Assembled during the height of the country Americana collecting movement of the 1960s through the 1980s, the Kellogg collection documented an era while offering evidence of how taste has changed.  Prices for works that hang on a wall or sit on a pedestal or shelf have steadily advanced but the romanticized ideal of the period interior has passed, taking with it the taste for antique furniture that receives daily use. One dramatic example of this trend was a rare set of eight initialed arrow-back chairs in yellow paint with red floral decoration. Purchased from the prominent Connecticut dealer Fred Giampietro, they barely mustered $3,166 with premium.
 
Another way of looking at how inexpensive country Americana has become is to compare prices from this sale with those achieved at the 1994 sale of the collection of Bertram K. and Nina Fletcher Little.

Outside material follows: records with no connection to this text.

Estimates, from a fitted model

Columns: ML-estimated band gap [eV]; ML-estimated formation enthalpy [eV/atom]; ML-estimated highest phonon frequency [cm⁻¹]
Se0.9O0.1, 1.93 -0.07 528
Cs3NbO4, 4.85 -2.39 765
SrGd0.1Tb0.9AgTe3, 1.43 -1.36 156
In0.52Ga0.48Sb0.72As0.28, 0.37 -0.21 233
Mg0.93Cu0.07S, 3.87 -1.64 334
Ba2SeAu4O7, 2.18 -1.26 742
TlAlTe3, 0.97 -0.40 356
Al2SiSe, 1.80 -0.44 456
RbAsS4, 2.45 -0.55 474
Cr0.46Sb1.54Te2.19S0.81, 0.28 -0.24 245
Ru2Zr2S7, 0.74 -1.18 393
Na0.9K0.1BrO3, 5.72 -0.71 820
Ga(BrO3)3, 4.85 -0.33 890
PbS0.96O0.04, 0.47 -0.52 84.0
K2PAsO4, 3.84 -2.12 1036
SiAg5.76Li0.24SO8, 2.07 -1.15 1129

{"compound": "amorphous Y53Si32Ta15 oxide", "method": "ML-HSE06 hybrid DFT", "remark": "a learned potential made the glass", "predicted bandgap with tail states [eV]": 5.29}
{"compound": "amorphous Se79Si21", "method": "ML-HSE06 hybrid DFT", "remark": "a learned potential made the glass", "predicted gap without tail states [eV]": 2.61}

# Predictions of a model fitted to DFT for materials that may not exist (not first-principles results)

| compound | symmetry | case | functional | lattice thermal conductivity in 100 nm grains [W/(m K)] |
|---|---|---|---|---|
| AlInAu<sub>2</sub>N<sub>4</sub> | Pmc2<sub>1</sub> | 300 K | ML-r²SCAN | 13.2 |
| Fr2MnF4 | R-3c | at 300 K | ML-r2SCAN+U | 0.89 |
| CaRuF6 | R-3 | at 300 K | ML-r²SCAN | 1.63 |
| BaHg<sub>2</sub>O<sub>2</sub>Br<sub>2</sub> | P4/mbm | 300 K | ML-r²SCAN | 0.75 |
| LaY<sub>2</sub>Bi<sub>3</sub>S<sub>9</sub> | P6<sub>3</sub>/mcm | 300 K | ML-r2SCAN+rVV10 | 1.18 |
| zinc indate (ZnIn<sub>2</sub>O<sub>4</sub>) | Imma | 300 K | ML-r²SCAN | 6.2 |
| Cd<sub>2</sub>Sn<sub>2</sub>Te<sub>3</sub>Se | P1 | 300 K | ML-r2SCAN+rVV10 | 0.85 |
| Ni<sub>2</sub>MoS<sub>4</sub> | P-42m | 300 K | ML-r2SCAN+rVV10 | 3.82 |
Neural-network predictions for materials that may not exist (not first-principles results)

[ML-r2SCAN] Ba₃Si₂Po₆ (space group #167): m_e* = 0.83 mₑ
[ML-r2SCAN+rVV10] Li₅PS (space group #194): m_e* = 0.40 mₑ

compound & method & remark & ΔE_form [eV per atom] \\
\hline
amorphous Zr55Ga26Co19 oxide & ML-r2SCAN+rVV10 & a learned potential made the glass & -3.01 \\
amorphous Ti42Te36Se19Y3 oxide & ML-r2SCAN+rVV10 & a learned potential made the glass & -2.08 \\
# Machine-learning estimates

formula & symmetry & case & functional & remark & result \\
\hline
1L BiOI/Pd(111) & - & - & ML-r²SCAN+rVV10 with HSE06 band edges & this method failed a lab check & n-type barrier height -0.24 eV \\
non-crystalline Te$_{83}$As$_{11}$Ga$_6$ & - & - & an ML model of a learned potential & - & density 5.65 g/cm^3 \\
CaRuSb2Te6 & Pm & - & ML-r²SCAN & - & bulk modulus B$_0$ 29.3 GPa \\
N$_{14}$H$_{15}$FO$_3$S & #2 & - & ML-r²SCAN+rVV10 & - & electron effective mass 9.0 m_0 \\
Sn7LaPb8 & C2/c & - & ML-r²SCAN+rVV10 & - & predicted VBM–CBM gap 0.00 eV \\
Au$_2$Si$_2$Bi & #139 & - & ML-r²SCAN & - & plasma frequency 6.19 eV \\
Pd$_5$Ga$_4$O$_{16}$ & #148 & - & ML-r²SCAN & - & electron effective mass 2.53 m_0 \\
non-crystalline Ge$_{49}$S$_{39}$Te$_{12}$ & - & - & ML-r²SCAN+D3 & a learned potential made the glass & energy of formation (E$_{form}$) -0.11 eV/atom \\
tetragonal zinc orthotitanate & - & Ti and Zn on each other's sites, charge: 0 & ML-r²SCAN & - & defect formation energy E$_{form}$ of a closely spaced antisite pair 0.46 eV \\
non-crystalline Te$_{41}$As$_{40}$Ga$_{11}$Si$_8$ & - & - & ML-r²SCAN+D3 & a learned potential made the glass & energy of formation (E$_{form}$) 0.00 eV/atom \\
Fe5Ga4 & Imm2 & - & ML-r²SCAN & - & predicted VBM–CBM gap 0.00 eV \\
Co$_8$P$_3$Ir$_4$Pd$_{12}$ & #139 & - & ML-r²SCAN & - & bulk modulus B$_0$ 207 GPa \\
amorphous P0.8Si0.2O1.46N0.63 on Si & - & - & ML-r²SCAN with hybrid band edges & a learned potential made the glass; this method failed a lab check & ΔE$_c$ (insulator relative to the semiconductor) 3.44 eV \\
non-crystalline SnO$_2$-Ga$_2$O$_3$-WO$_3$ (molar ratio 84.5:7:8.6) & - & - & ML-r²SCAN & a learned potential made the glass & zero-frequency dielectric constant 14.4 \\
RaSr$_3$Ti$_4$O$_{12}$ & #107 & $\mathrm{O_{i}}$ & an ML model of the study of a defect (r²SCAN, against HSE06's band edges) & further charges may be stable & defect formation enthalpy at mid-gap E$_F$ under the growth conditions most favourable to the defect 2.60 eV \\
bilayer of GeSb$_2$Te$_4$ & - & - & ML-r²SCAN+rVV10 & this method failed a lab check & interfacial work of separation 0.328 J/m^2 \\
YLuO$_3$/Sr$_{0.5}$Pb$_{0.5}$TiO$_3$ interface, coherently strained to (001)-oriented KNbO$_3$ & - & - & an ML model of a dielectric-dependent hybrid + SOC & this method failed a lab check & CBM of the second layer relative to the first layer -3.14 eV \\
Rh$_3$Se$_8$ on top of Si(111) & - & - & ML-r²SCAN with HSE06 band edges & this method failed a lab check & n-type barrier height 0.35 eV \\
AsTeCl & #160 & - & ML-HSE06+D3 & without LO-TO splitting & highest phonon wavenumber at q = 0 (without LO–TO splitting) 259 cm⁻¹ \\
Ga15NbIn4 & P-4 & - & ML-r²SCAN & - & predicted VBM–CBM gap 0.00 eV \\
BaSc$_2$S$_3$ & #164 & - & ML-r²SCAN & - & plasma frequency 3.71 eV \\
amorphous SiO$_2$/HfO$_2$ with a mixed-oxide dipole layer (50% Gd, 50% U) & - & - & ML-r²SCAN & a learned potential made the glass; this method failed a lab check; the HfO2 is largely crystalline & shift in threshold voltage -0.226 V \\
hexagonal AgTe$_2$W & P6$_3$/mmc & neutral V$_\text{Te}$ center, Te-rich & ML-r²SCAN & - & E$_{form}$ 2.23 eV \\
La$_4$CoSnBi & #63 & (130)-oriented surface & ML-r²SCAN & - & H adsorption energy (r2SCAN) -0.98 eV \\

Output of a DFT surrogate for known or invented materials:

a KLi2HSO6(100) slab (space group P4/nmm) (from the bulk band edges) was studied in ML-r²SCAN, where its ionisation energy equals 6.40 eV. Within ML-r²SCAN, a Li2Ba2TeO6(010) slab (space group P21) (from the bulk band edges) is found to have an ionisation energy of 5.05 eV. Within ML-r2SCAN+rVV10, a KPbBiCl6(0001) slab (space group P-31c) (from the bulk band edges) is found to have an ionisation energy of 6.87 eV. Within ML-HSE, a Mg5Al6O14(113) slab (space group Pmma) (from the bulk band edges) is found to have an ionisation energy of 7.28 eV.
Within ML-PBEsol, the (112) surface of Nb2Au (I4/mcm) is found to have a surface energy σ of 2.2 J m-2.
a rhombohedral AlLaGe3O9(0001) slab (R-3) was studied in ML-r2SCAN, where its surface energy σ equals 1.1 J m-2.
a triclinic BiSbO2S(1-10) slab (P-1) was studied in ML-r2SCAN+rVV10, where its surface energy σ equals 0.4 J m-2.
Within ML-r2SCAN, a monoclinic Sn3B2C3(11-1) slab (P2/m) is found to have a surface energy σ of 0.7 J m-2.
Within ML-r2SCAN, a monoclinic Zn3AlPt4(001) slab (Cm) is found to have a surface energy σ of 1.4 J m-2.
a monoclinic AlZn2SbTe2(001) slab (Cc) was studied in ML-r2SCAN+rVV10, where its surface energy σ equals 0.6 J m-2.
The (210) surface of Ag2Ga2Se3S (C2) was studied in ML-r2SCAN, where its surface energy σ equals 0.4 J m-2.
The (100) surface of monoclinic tribarium tungstate (Ba3WO6) (C2/m) was studied in ML-r2SCAN, where its surface energy σ equals 0.7 J m-2.
The (201) surface of Nd2Be2SiO7 (P-421m) was studied in ML-r2SCAN, where its surface energy σ equals 1.3 J m-2.
an orthorhombic Sn11Pd4Li3(031) slab (Amm2) was studied in ML-r2SCAN, where its surface energy σ equals 0.6 J m-2.
Within ML-r2SCAN, a cubic OsV3N(110) slab (Pm-3m) is found to have a surface energy σ of 3.0 J m-2.
The (100) surface of cubic yttrium monosulfide (YS) (Fm-3m) was studied in ML-PBEsol, where its surface energy σ equals 0.7 J m-2.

A fitted model's guesses for possibly hypothetical materials

crystal  space group  method  mean electron mass [electron masses]
Ca6Mg3In2Ga4O18  P-4  ML-r2SCAN  0.41
triclinic Cu₂V₃W(PO₄)₆  P1, no. 1  ML-r2SCAN+U  18.3
K3RbLi12N16O48  C2/c  ML-r2SCAN  13.8
rhombohedral Dy₂Y₃Sc₁₀Nb₅O₄₀  R3m, no. 160  ML-r2SCAN  6.5
orthorhombic Sn₄OSe₃  Pmn2₁, no. 31  ML-r2SCAN+rVV10  0.39
rhombohedral Sr₆AsP₃  R3, no. 146  ML-r2SCAN+rVV10  0.271
monoclinic VSc₃O₇  P2₁, no. 4  ML-r2SCAN+U  7.2
Ra15Zr2Ti3O25  I4/mcm  ML-r2SCAN  0.90
triclinic KLi₃GeO₄  P-1, no. 2  ML-r2SCAN  0.52
monoclinic CsPCl₄  C2/m, no. 12  ML-r2SCAN+rVV10  1.54
In4Ga6Se5S5  P21/c  ML-r2SCAN  0.45
orthorhombic K₂Au(IO₃)₅  Cmc2₁, no. 36  ML-r2SCAN  3.9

Estimates, from a fitted model

For each compound: ML-estimated band-gap energy [electronvolts]; ML-estimated dielectric constant ε_∞
ZnCrS4, 1.48, 7.8
LaH1.74I1.16, 3.34, 5.4
Ag1.96Cs0.04PdBr4, 1.65, 5.0
Ge0.29TePb0.71, 0.36, 31
BaSi(PO4)2, 7.91, 2.8
CaB66, 1.34, 9
ZnPb2O4 (space group P-421c), 1.83, 5.4
Na2Te0.98S0.02, 2.25, 3.9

Of five objects owned by both the Littles and the Kelloggs, three brought higher prices in 1994, surely an indication that present values are in many instances depressed.
 
Early American Rugs
Four rugs from the Kellogg collection brought $16,500 or more each, a very good result.  The top price, $73,160 (est. $15/20,000) including premium, was for a late 19th century hooked rug with great graphics and a muted palette. Decorated with two horses flanking a central star, this rug, as well as a shirred chenille example that sold for $25,960 (est. $10/15,000), are “textbook,” says auctioneer Ron Bourgeault. Both are illustrated in Joel and Kate Kopp’s classic reference, American Hooked and Sewn Rugs: Folk Art Underfoot, published in 1985. The highwater mark for rug sales was 2004, when Northeast auctioned a room-sized hooked rug for $79,500 and a runner by Magdalena Briner for $74,000.
 
Folk Sculpture
Sculpture was not something that the Kelloggs collected in depth. The exception to the rule was the cover lot, a late 19th century carousel figure of a giraffe attributed to Daniel Muller of the Dentzel Company in Philadelphia. It had the great form and untouched paint that collectors want.  The fact that several contenders already own similar figures may have dampened the price of the figure, which nevertheless doubled low estimate to bring $101,480 (est. $50/75,000). A large, hollow-cast chalk cat with smoke decoration was competitively bid to $27,140 (est. $6/8,000).
 
Folk Portraiture
Folk portraiture can be a tough sell and the Kelloggs owned a lot of it. Their sophisticated preference for edgy primitivism put them at odds with a wider public seeking colorful, undemanding pictures of children. Winners in this category included a pair of Micah Williams’ circa 1820 pastels on paper of a New Jersey couple, Mr. and Mrs. Smalley, for $129,800 (est. $15/20,000); an oil on canvas portrait of a woman attributed to the Beardsley Limner, $35,400 (est. $25/35,000); and R.W. and S.A. Shute’s watercolor portrait of child in a blue dress holding an orange, $70,800 (est. $25/35,000). Two John Brewster, Jr., pastels of little girls holding flowers sold for a combined $63,720. Losers? One, inexplicably, was a Shute double portrait of children. Estimated at $20/25,000, it failed to meet its reserve. Another was a pair of oil on canvas portraits of a New Hampshire couple attributed to Erastus Salisbury Field. Formerly the property of the pioneering dealer Edith Gregor Halpert, the pair brought only $11,800 against an estimate of $15/20,000.
 
Painted Furniture
An early 19th century New England chair table made news in 2000 when it brought $21,850 at Northeast’s sale of the Virginia Cave collection. Bought in this time at est. $20/$25,000, its whimsical, late 19th century painted decoration was clearly not to everyone’s taste. Alternately, a Maine blanket chest of circa 1820 doubled its low estimate to sell for $30,680. It had everything collectors look for: high bracket feet, shaped skirt, architectural details and appealing blue and ochre grained decoration. Ditto a grained red-over-ochre New Hampshire chest of drawers, $25,960, with high bracket feet and the date 1766 inscribed on its back. Massachusetts dealer Sam Herrup acquired it at the Little sale in 1994 for only $6,038. It resold for $25,960.